ESG reporting is no longer the exclusive domain of sustainability or compliance teams. As stakeholder expectations rise and regulation evolves, responsibility for delivering clear, auditable ESG data is increasingly shifting towards finance. But this shift can’t succeed in isolation.
The reality is that ESG reporting spans multiple departments – from operations and HR to risk and supply chain. That’s why it must be approached as a cross-functional effort, with finance taking the captain’s role in setting direction and keeping the team aligned on the strategy. Only finance has the systems, standards and oversight to deliver ESG data with the same integrity as financial reporting.
To lead effectively, CFOs must embed ESG into core finance cycles: planning, budgeting, forecasting, investment decision-making. This means establishing ESG as a strategic input, building the workflows, controls and cross-functional collaboration needed to make that shift stick.
A team sport: ESG reporting is no longer just a compliance function
ESG has traditionally been used to attract investors and measure a company’s environmental, social and governance impact – and it still plays this role to this day. Companies have also tended to treat it as a compliance activity, or a separate function run under roles like a Chief Sustainability Officer (CSO) or the ESG department.
But the very pillars of ESG all impact corporate financial performance.

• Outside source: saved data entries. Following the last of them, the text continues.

Relaxed crystal structures

Bi4Si3O12 (I-43d), relaxed in r2SCAN:
{"group": "I-43d", "cell": {"a": 10.312}, "sites": [["Bi", "16c", 0.0839, 0.0839, 0.0839], ["Si", "12a", 0.375, 0, 0.25], ["O", "48e", 0.0379, 0.1178, 0.6904]]}

Bi3(TeO6)(BO3) (P63), relaxed in r2SCAN:
{"group": "P6_3", "cell": {"a": 8.798, "c": 5.87}, "sites": [["Bi", "6c", 0.0491, 0.3466, 0], ["B", "2a", 0, 0, 0.1851], ["Te", "2b", "1/3", "2/3", 0.5275], ["O", "6c", 0.079, 0.1799, 0.6798], ["O", "6c", 0.1249, 0.5842, 0.7161], ["O", "6c", 0.2141, 0.7538, 0.3395]]}

La3ScO6 (Ia-3), no spin, relaxed in r2SCAN:
{"group": "Ia-3", "cell": {"a": 10.999}, "sites": [["Sc", "8b", 0.25, 0.25, 0.25], ["La", "24d", 0.9663, 0, 0.25], ["O", "48e", 0.3798, 0.161, 0.3738]]}

La3ScO6 (R-3), no spin, relaxed in r2SCAN:
{"group": "R-3", "cell": {"a": 10.006, "c": 11.429}, "sites": [["La", "18f", 0.0406, 0.2668, 0.2045], ["Sc", "3a", 0, 0, 0], ["Sc", "3b", 0, 0, 0.5], ["O", "18f", 0.0272, 0.1815, 0.8865], ["O", "18f", 0.0308, 0.2025, 0.4056]]}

ESG initiatives, whether that’s making sustainable investments into supply chain choices or putting on social events to build community connections, all need investment and resources. So, the finance department’s oversight for how these are carried out is crucial.
Consequently, it makes perfect sense that ESG reporting is included as a key part of the finance function – it can influence everything from where capital is invested to how companies explore new business opportunities. And from receiving a return on investment to boosting brand reputation, ESG schemes directly impact business performance too.
What this also demonstrates is the crossover between many departments. ESG is a holistic activity, and the CFO has a leading role to play in coordinating cross-functional ESG efforts.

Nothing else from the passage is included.